A new report from the NAIOP Research Foundation offers insight into some of the ways that simple, tiny, and affordable sensors are being used in the commercial real estate industry.

Beacons and sensors are digital sensing devices that make use of radio-frequency identification (RFID) tags, Wi-Fi and smartphones. Beacons typically “push” information to a mobile device within a certain geographic area — e.g., a notification appears on your smartphone that the store you are passing is having a sale — while sensors “pull” information from the environment, such as room temperature, motion, lighting levels, explains Jennifer LeFurgy, Vice President for Knowledge and Research, NAIOP.

In commercial real estate, beacons and sensors have typically been used for single purposes such as motion sensors turning on lights in a conference room or to share and store data. Now, though, these technologies are being linked through internet-based networks that become virtual ecosystems.

A virtual ecosystem, as it applies to beacon and sensor technology, is a set of devices that can be connected to the internet, can communicate with each other and interact with aspects of their environments. Although they may measure or control different things, they are typically networked together, therefore they can provide a comprehensive picture of their surroundings, LeFurgy tells GlobeSt.com.

This integration will connect an estimated 20.4 billion “smart” technologies by 2020, according to Gartner, Inc., and can provide in-depth information about a business or property including information on people counts, energy consumption and the movement of goods and temperature.

According to the report, real-world examples of how these technologies are used within commercial real estate include the below-mentioned scenarios.
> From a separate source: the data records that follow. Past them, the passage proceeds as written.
First-principles data

We ran DFT-PBE on the (11-20) surface of PbSnSSe [R3m] (6.4 Å film) and found that its EA is 3.91 eV.
When the (111) face of awaruite (Ni3Fe) (8.1 Å film) is calculated with DFT-PBEsol, the net spin moment is 1.21 Bohr magnetons per atom.
When Ga2AlInS6 [R3] is calculated with revPBE+D3(BJ), the mean atomic volume is 18.5 A^3/atom.
When a sheet of AsSbBr3I3 is calculated with DFT-r2SCAN, the unit-cell parameter a is 7.464 Å, the b-axis lattice constant is 7.462 Å, the mean NN distance is 2.595 Å, the z_max − z_min of the atomic positions is 3.482 Å and the mean shortest distance from Br to any other atom is 2.406 Å.
When a sheet of BiOCl is calculated with HSE06@PBE, the theoretical band gap Eg is 3.79 eV.
We ran RPBE on the neutral O vacancy in KNa2AuO2 [Pnnm] (24-atom cell, from the pure elements) (remark: doubtful: it includes the strain energy of another functional's geometry) and found that its ΔEf is 3.11 eV.
We ran MS2 on a sheet of WS2 [P63/mmc] (3 layers) (remark: doubtful: it includes the strain energy of another functional's geometry) and found that its cleaving energy is -0.07 J/m².
When a sheet of Sb2Se2Te [R-3m] (2 layers) is calculated with PBEsol+D3, the EA is 4.67 eV.
We ran DFT-PBEsol on a C-on-N substitution (next to 3 Si) in Zr3Si3N8 [R3] (1 in 16) and found that its total spin moment ms of the cell is 0.999 μB and its maximum spin magnetic moment on a single atom is 0.335 μB.
We ran PBE+D3(BJ) on a Sb-on-S substitution (site 1 of 4) in TaW3S8 [P-6m2] (12.5% Sb) and found that its DOS within ~0.4 eV of EF is 0.298 states/eV per atom.
When vacancy-ordered double perovskite Cs2PtBr6(110) surface [Fm-3m] (7.8 Å film) is calculated with DFT-r2SCAN, the mean NN distance is 2.757 Å, the slab thickness between the outermost nuclei is 7.167 Å and the shortest interatomic distance is 2.480 Å.
We ran DFT-r2SCAN on YSc2In2N5 [C2/m] and found that its directional harmonic mean hole mass ⟨1/mh*⟩⁻¹ is 0.680 m₀.
We ran DFT-PBEsol on the neutral S vacancy (site 3 of 4) in Cd2ZnS2Se [P3m1] (36-atom cell) and found that its mean radial displacement of the defect's first coordination shell (positive outward) is 0.069 Å and its largest displacement of a host atom is 0.831 Å.
When a sheet of CdTeMoO6 [P-421m] (1 layer) is calculated with TPSS (remark: doubtful), the directional harmonic mean hole mass ⟨1/mh*⟩⁻¹ is 7.846 m₀.
We ran DFT-PBE on the neutral Mg vacancy in MgZnO2 [Pmn21] (under +0.8% of biaxial strain in the (001) plane ({0001} on the underlying hexagonal axes), 32-atom cell) and found that its mean radial displacement of the defect's first coordination shell (positive outward) is 0.279 Å and its largest displacement of a host atom is 0.448 Å.
When a (110) film of Mo (about 9 Å thick, with W for the outermost Mo) is calculated with DFT-PBE, the DOS within ~0.2 eV of EF is 0.778 states/eV per atom.
When a neutral N self-interstitial in Hf2N2S [Immm] (25-atom cell) is calculated with DFT-r2SCAN, the total spin moment ms of the cell is 1 μB and the maximum spin magnetic moment on a single atom is 0.322 μB.
When a P-on-S substitution (site 1 of 3) in Mo2S3Se [P-3m1] (1 in 18) is calculated with PET-OMat-S+D3(BJ) (machine-learned potential), the ΔE_sub is 1.55 eV.
We ran DFT-PBEsol on the (010) surface of Ni2GaBi [Pmc21] (18.0 Å film) and found that its mean NN distance is 2.432 Å, its slab thickness between the outermost nuclei is 16.65 Å and its shortest interatomic distance is 2.359 Å.
We ran DFT-PBEsol on Ca4As2Se [P-6m2] (remark: doubtful) and found that its CBM effective mass is 0.18 m₀.
We ran optB88-vdW on the (010) surface of Hf2NiCu [Amm2] (6.4 Å film) and found that its DOS within ~0.2 eV of EF is 1.026 states/eV per atom.
When alpha-LiFeO2-type LiInO2(110) surface (6.1 Å film) is calculated with HSE06@PBE, the VBM depth below vacuum is 6.67 eV.
When the (11-20) surface of Si2CGe [P3m1] (8.7 Å film) is calculated with DFT-PBE, the DOS within ~0.2 eV of EF is 0.177 states/eV per atom.
When CaO is calculated with MACE-MPA-0+D3(BJ) (machine-learned potential), the mean atomic volume is 13.7 A^3/atom. Experiment gives it a volume of 13.92 Å³/atom (300 K, diffraction).
When Zn substituting for In (site 1 of 2) in InGaAs2 [P3m1] (1 in 8) is calculated with DFT-r2SCAN, the unit-cell parameter a is 4.116 Å, the cell length c is 13.70 Å, the average distance from the dopant site to its 4 nearest neighbors is 2.441 Å and the ΔV_atom/V_atom is -1.847 %.
When the (11-20) surface of NaYS2 [R-3m] (6.0 Å film) is calculated with HSE06@PBE, the theoretical band gap Eg is 2.88 eV. In the lab, NaYS2 (R-3m) shows a band gap of 4.01 eV (doped, band edge in photoluminescence excitation).
When In5GaBAlP8 [Pm] is calculated with PET-OMAD-S (machine-learned potential), the formation energy per atom is -0.17 eV/atom.
We ran DFT-PBEsol on LiC [Immm] and found that its unit-cell parameter a is 3.588 Å, its b-axis lattice constant is 4.832 Å, its cell length c is 5.341 Å, its volumetric mass density is 1.360 g/cm3, its mean NN distance is 1.727 Å and its shortest interatomic distance is 1.258 Å. In experiments on LiC (Immm), a = 3.652, b = 4.831, c = 5.434 Å (diffraction, on the paper's own axes) and the density is 1.3 g/cm³ (orthorhombic).
We ran DFT-PBE on the (001) surface of CrB-type SrSi [Cmcm] (10.1 Å film) (remark: doubtful) and found that its DOS within ~0.2 eV of EF is 0.338 states/eV per atom.
We ran SCAN on LaYS3 [P3m1] (remark: doubtful: it includes the strain energy of another functional's geometry) and found that its formation energy per atom is -2.38 eV/atom.
When a Lu-on-Ba substitution in BaCaF4 [R-3m] (1 in 4) is calculated with PBE+D3(BJ), the total spin moment ms of the cell is 0.998 μB and the maximum spin magnetic moment on a single atom is 0.032 μB.
We ran DFT-r2SCAN on Li4SeSO8 [P-1] (remark: doubtful) and found that its directional harmonic mean hole mass ⟨1/mh*⟩⁻¹ is 8.618 m₀.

• Attaching RFID tags to hardhats or badges at construction sites to track the workforce as they come and go plus categorizing vital information including the number of on-site workers, individuals who have specialized training or certifications, and employee demographics. • WeWork’s use of beacons to track movements through its shared office facilities, including a smart phone push notice when someone enters a conference room notifying them if the room has been reserved by someone else and, if so, which other rooms are available. • JLL’s PinPoint, which is used to monitor shoppers within a geofence at shopping centers the company manages or leases. The data collected by the geofence interface provides foot traffic data as well as quantifiable examples of consumer behavior that helps mall owners create new leasing strategies tailored to shopper preferences.

Costs for these strategies can vary widely. “RFID sensors are very affordable, costing from 10 cents to $50. Most beacons and sensors are also relatively inexpensive and can be purchased for under $100 each. Geofencing on the other hand can be expensive to implement, depending on the platform and numbers of ads targeted to customers,” explains LeFurgy.

As 2018 ends, building owners and operators are making use of sensors to measure the effectiveness of building management systems and utility usage. This will increase in the future but also there will be more interest in using sensors to “measure foot traffic, parking usage, workspace utilization, improve security and provide data on the ideal placement of amenities within a building,” says LeFurgy.